One of the main problems identified by my co-passenger when we were analyzing the sand mining on the Mahanadi was how can it be determined whether a sand extracting bulldozer and its hirer or owner is extracting just as much sand as approved by whichever authority.

This aspect remains the least detailed out in either of the two documents - Guidelines for Sustainable Sand Mining and the draft amendment- put out by the ministry. The issuance, recording and checking of transit permits are the primary mechanism envisaged so far. The monitoring of conditions remains the responsibility of the district collector, pollution control boards, MoEFCC or any other agency nominated by the ministry. This section yet again does not reflect on the long-standing problems of monitoring and compliance, which have been brought to the attention to the Ministry.

The findings of two studies are of relevance here as much as it is for other sectors regulated by India’s environmental laws.

The first is a national level assessment highlighting the unaddressed aspects of drafting environmental conditions and ensuring their compliance. The second are the findings of a community led ground truthing exercise in Mundra (Kutch, Gujarat), which highlights the livelihood impacts of non-compliance and attempts to build a case for the involvement of affected communities in monitoring environmental compliance.

While the attention an unregulated sector like sand and gravel mining has received is welcome, the remedial steps being taken don’t give the confidence that the issues are going to be resolved soon.

There is no reference anywhere on how the demand for sand mining and cement will be curtailed.
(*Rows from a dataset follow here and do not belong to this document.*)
Estimates, from a fitted model

# ML-estimated rigidity modulus [gigapascals]; ML-estimated highest zone-centre phonon frequency [cm^-1]; ML-estimated thermal conductivity [W/(m K)]; ML-estimated melting point T_m [K]; ML-estimated volume modulus [GPa]
Dy1.5Er0.5BaAl2O7 is 94, 780, 2.34, 2030, 161
rubidium calcium bromide is 9.3, 210, 0.85, 970, 17.7
Pr12TiH4C18 is 48.0, 1800, 6.9, 1878, 96
V7Si is 78, 370, 13.2, 2024, 178
LuSi2O2 is 67, 700, 11.3, 1819, 122
Pt0.85Co0.15 (Fm-3m) is 81, 210, 43.6, 1734, 265
C0.97B0.03 is 314, 1500, 533, 2140, 322
TbCr2 is 31.8, 270, 4.52, 1544, 87
Ti0.8Zn0.2B1.97 is 207, 900, 52, 2697, 222
monoclinic Ba5Si0.25Ge0.75Cl6O4 (#15) is 18.3, 680, 0.96, 1321, 42.1
Gd2BaAl2O7 is 94, 740, 2.70, 2097, 155
K4B5H5S2O18 is 17.4, 2400, 1.46, 774, 28.3
SnAsO is 26.2, 510, 4.16, 1055, 31.7
Al3O4 is 156, 760, 30.0, 2214, 248
ZrVB4 is 231, 880, 69, 2960, 236
Ga2Pd9 is 54, 220, 56, 1460, 179
Zn4O is 29.9, 350, 15.3, 822, 75
monoclinic Ta2Al3Fe2 (#12) is 100, 450, 7.2, 1767, 176
iodine monofluoride is 7.2, 420, 1.21, 352, 11.7
Zr4AlN3 is 110, 540, 10.5, 2557, 195
boron oxyfluoride is 18.7, 1500, 7.7, 448, 15.9
GeTiV is 82, 340, 14.6, 2029, 139
Ba0.92Ni4Sb8.99Ge3.01 is 43.5, 240, 12.7, 1084, 82
Hf0.63Pd0.37P2 is 68, 450, 5.9, 1547, 141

While the connections between the two are now formally established, they remain, perhaps deliberately, delinked in the solutions offered.


a. While the Ministry’s Guidelines give reference to three USGS reports, they don’t give full references for the same. Therefore the reference for the contentions made are from the Ministry’s guidelines on sustainable sand mining accessed by the author on 28.8.2015 from here.

b. B category projects after an initial screening can become B1 and B2. B1 are those requiring EIA/Public Hearing and B2 are those which don't.